The front panel of the 390S is unchanged from the No39. It comes with a contoured front bezel and a simple array of buttons to control the unit. There are 11 buttons total, including the standard playback choices like play, stop and pause, along with a display intensity button, curiously a repeat button and up and down volume buttons. I say “curiously” because the unit is best controlled by the remote and has a boatload of features to manipulate, yet with its sparse array of controls on the unit, repeat was included.

The transport drawer is very smooth and seemed exceptionally responsive. The rear of the chassis is as simple as you would expect, with both balanced and single-ended analog outputs, along with both AES/EBU and S/PDIF digital outputs. It has in and out communication ports for communicating to other Mark Levinson gear, as well as an external infrared jack.

The 390S comes with a plethora of modern CD playback features. First and foremost is its automatic upsampling feature to either 352.8 or 384 kHz sampling rate, depending on your source material. Sampling rate is most simply understood as a plotted graph. When the information is coded in its digital language and later converted back to analog, it’s done by a series of points. Traditional CD playback is done at 44.1 kHz or 44,100 times per second. In the case of the No390S, it upsamples this data at eight times the frequency of standard playback systems, creating a more detailed and accurate reproduction.
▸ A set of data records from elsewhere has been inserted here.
DFT results

compound  symmetry  case  functional  remark  formation energy from the elements [eV atom⁻¹]  measured
ordered Zr0.5Ti0.5GeSi  No. 22  -  r2SCAN  doubtful: it includes the strain energy of another functional's geometry  -0.44  -
In2ScYN4  No. 74  ordering with Imma symmetry, 62% of pairs unlike  SCAN  doubtful: it includes the strain energy of another functional's geometry  -0.97  -
MnCuRbN2  No. 115  -  WC  doubtful: it includes the strain energy of another functional's geometry  0.04  -
ReTaS2Se2  No. 156  -  TPSS  doubtful: it includes the strain energy of another functional's geometry  -0.54  -
InYN2  No. 129  -  PBE  -  -0.69  -
Ag3Zn2  R-3m  -  PBEsol  doubtful: it includes the strain energy of another functional's geometry  0.01  -
Cd2Na  No. 227  -  PBE  -  -0.11  Cd2Na (γ): formation enthalpy = -35 kJ/mol
GaBiSe2Te  No. 160  -  PBEsol  doubtful: it includes the strain energy of another functional's geometry  -0.33  -
VTiO4  No. 113  -  r2SCAN  doubtful: it includes the strain energy of another functional's geometry  -2.98  -
Rb2CuV2O7  Cc  -  PBE+U  -  -2.14  -
Sn2FeMn5  No. 38  -  SevenNet-0 (machine-learned potential)  -  0.12  -
Heusler Ru2TaAl  -  -  PBEsol  -  -0.71  -
Ni2RuCo  No. 12  -  PET-OMat-S (machine-learned potential)  -  0.13  -
Al4Sb3Bi  No. 8  -  PET-OMat-S (machine-learned potential)  -  -0.08  -
LiInO  No. 123  -  PBE  -  -1.12  -
MnAl  No. 123  -  r²SCAN+rVV10  not the ground state; doubtful: it relaxed to a cell whose proportions differ from the given one's by over 8%  -0.16  MnAl (phase not stated): formation enthalpy = -43.4 kJ/mol
MnO  No. 119  -  LDA  -  -1.38  MnO (Fm-3m): formation enthalpy = -385.2 kJ/mol, or -1.996 eV/atom (powder, tabulated thermochemical value)
ReTi2WS8  No. 156  -  rev-vdW-DF2  doubtful: it includes the strain energy of another functional's geometry  -0.99  -
D022 VNi3  I4/mmm  -  SevenNet-l3i5 (machine-learned potential)  -  -0.26  -
CuTi  No. 166  -  revTPSS  doubtful: it includes the strain energy of another functional's geometry  0.14  CuTi (P4/nmm): formation enthalpy = -22.2 kJ/mol, or -0.115 eV/atom (powder, calorimetry)
Cd2SnO4  Pbam  -  PBE+D3(BJ)  doubtful: it includes the strain energy of another functional's geometry  -1.27  -
AlGaBP3  No. 156  -  PET-MAD-S 1.6 (machine-learned potential)  -  -0.33  -
GeZr2O6  No. 21  -  SevenNet-0 (machine-learned potential)  -  -2.62  -
K3In3Bi2  P-6m2  -  r2SCAN  -  -0.16  -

Calculated properties

## Mg2Pt5P2 (space group P4/mmm, tetragonal)
PBEsol results
elastic stiffness c33: 289.1 GPa
elastic stiffness c44: 66.35 GPa
Poisson's ratio (Voigt–Reuss–Hill average): 0.357
polycrystalline P-wave velocity: 4.433 km s⁻¹
isotropic aggregate V_S: 2.090 km s⁻¹
Θ_D (elastic): 282.4 K

## Zn5HgSSe5 (space group R3)
HSE06 results
calculated min. direct gap: 1.908 eV

## RhNiCu5 (space group Cm, monoclinic)
PBEsol results
net spin moment: 0.03 μ_B/atom

## MgLaNi4 (space group F-43m), +1.5% biaxial strain in the (001) plane
PET-OMAD-S (machine-learned potential) results
V/N: 14.7 Å3/atom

Another over-the-top feature is its balanced analog volume control. This essentially makes the No390S a worthy preamplifier and a CD player in one chassis. For those looking for a minimalist playback system, this could be the trick. There are many advantages to eliminating a component, something we’ll test later in the review. The best part of this feature is that it allows you to make 0.1 dB incremental changes to volume while maintaining full performance of the DACs at any level.
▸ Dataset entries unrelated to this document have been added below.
compound  space group  theory  result
Rb2UO2Se2  No. 12  r2SCAN+rVV10  n-type DOS effective mass 25 m_e; effective conduction band density of states (300 K) 3.1e+21 per cm³; energy of the next conduction band above the lowest one 0.00 eV; valence-band hole effective mass 4.1 m_e; hole density-of-states effective mass 7.6 m_e; effective density of states for holes at T = 300 K 5.2e+20 per cm³
Pb4Ga4GeS12  No. 114  r²SCAN  compression modulus 29 GPa
SrMg5Ge3  Cmcm  r²SCAN  CIELAB lightness 79; a* value -2; b* coordinate in CIELAB colour space 0.00; colour coordinate C* (CIELAB) 2
Ho5PdBi2  No. 62  r2SCAN+rVV10  bismuth 6p occupation number per atom 3.7; Bi 6p-band center vs. EF (occupied states) -3.18 eV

Mg_Li in ordered Na₀.₅Li₀.₅NbO₃ (R3) (sublattice concentration 1/4) was studied in PBEsol (remark: doubtful), where its net spin moment of the cell equals 0.187 μB and its largest spin moment on one atom equals 0.039 μB. When NbN (P63/mmc) is measured, the volume is 10.55 Å³/atom (diffraction). Within PBE, delta′-niobium nitride is found to have a volume of 10.7 Å³ per atom.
First-principles data

With GGA-PBE, we obtain for trigonal PbTi2CN2 in P3m1, #156 (in the Ti2NiCN2 lattice) a computed energy band gap of 0.00 eV.
With optB88-vdW, we obtain for monoclinic In3PAsSb in Cm, #8 (+1.5% (001) biaxial strain) an E(ε) − E(0) of 3.274 meV per atom and a half-trace of the in-plane stress tensor (compression negative) of 1.100 GPa.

Calculated properties

r2SCAN+rVV10 gives Re substituting for Ge in GeAs2Te4 (R-3m) (1 in 4) (remark: doubtful: the moment doesn't fit the electron count, so bands are partly filled on this k-mesh) a total magnetization of the cell of 1.294 μB and a highest spin magnetic moment among all atomic sites of 1.164 μB.
HSE03 gives the (010) face of BrCaI2K (P2_1/m, no. 11) (6.9 Å film) (remark: doubtful: it includes the strain energy of another functional's geometry) a surface formation energy of 0.20 J m-2.
DFT (PBEsol) predicts that a neutral Al vacancy in BaAl2Se2Te2 (Cccm) (28-atom cell) has a total magnetization of the cell of 1 μB and a highest spin magnetic moment among all atomic sites of 0.246 μB.
DFT (PBEsol) predicts that Pd_Ag (site 2 of 3) in intermetallic Ag3Cu5 (P4mm, no. 99) (1 in 12) has a DOS near E_F (about ±0.4 eV) of 0.294 states/eV per atom.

{"compound": "substitutional Rh on the Zr site in amorphous Zr41Si11N48", "system": "unweighted average over sites", "method": "RPBE on r2SCAN geometries", "remark": "not checked against measurements; a learned potential made the glass; some hops don't start from their lowest state; some hops differ from the host atom's; sites were chosen for an easy hop of the host's atom", "solute–vacancy binding energy for an adjacent Zr vacancy (positive = attraction) [eV]": -0.29, "Q − Q_self for the vacancy hop, with Zr as the self-diffusing atom (barrier difference less binding) [eV]": -0.50}
{"compound": "substitutional Au on the Zr site in amorphous Ni50Zr50", "system": "unweighted average over sites", "method": "r2SCAN meta-GGA", "remark": "not checked against measurements; a learned potential made the glass; only 1 site gave a value; sites were chosen for an easy hop of the host's atom", "solute–vacancy binding energy for an adjacent Zr vacancy (positive = attraction) [eV]": -0.20, "energy barrier for hopping into an adjacent Zr vacancy [eV]": 0.41}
DFT results

Task: estimate the DFT-PBE result for a (11-20)-oriented surface of Pb4Se4SnTe [R3m] (8.7 Å thick film).
Answer: electron affinity 3.7 eV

Internally, Madrigal has spared no expense in creating the best-sounding player possible. Unlike most manufacturers, they produce their own transport, rather than purchasing one from Philips or another supplier. This has many advantages, both sonic and feature-related. For those who may think this is trivial, consider that every transport sounds distinctively different, a testimony to the contribution it makes to the overall performance of the player. This also gives the engineers full control of the playback features. For instance, the No390s allows you to modify the playlist and will automatically remember this the next time you play the disc. If there is a song on the CD that you simply don’t like, skip it and the next time it encounters the disc, unless you tell it otherwise, it will again be skipped. This is just one of hundreds of powerful control options the 390S provides.

The biggest shortcomings in digital reproduction are timing-related issues as the digital information is converted to analog. These inaccuracies are referred to as jitter. Simply stated, the clock is responsible for setting the tempo for which the data is retrieved. When this tempo is inaccurate, it causes jitter, a condition that causes your music to sound synthetic and tinny. To correct this, Madrigal has employed their Closed Loop Jitter Reduction System, or CLJR. Madrigal integrates a custom-designed, temperature-compensated crystal oscillator that acts as the No390S’s clock. They then removed this oscillator from the ultra-noisy laser mechanism environment and placed it on its own circuit card with its own power supply and electrical isolation, then located it adjacent to the digital processor and output section. This system in theory stands to virtually eliminate noise and jitter from the signal path.

At the component level, the No390S uses some of the very best materials available. One such example is the use of a four-layer Arlon 25N circuit card, a very expensive material known for its superb dielectric constant. This has enabled the No390S to achieve very low noise within a very dense and complexly routed design.

The No390S will play standard CDs only. It will decode HDCD software but will not play either DVD (DVD-Audio or DVD-Video) or SACD formats. The remote is significant, as it is made of extruded and machined aluminum. Much like other Mark Levinson remotes, it is solid, well laid out, and provides the quality you would expect from a piece of gear at this price level.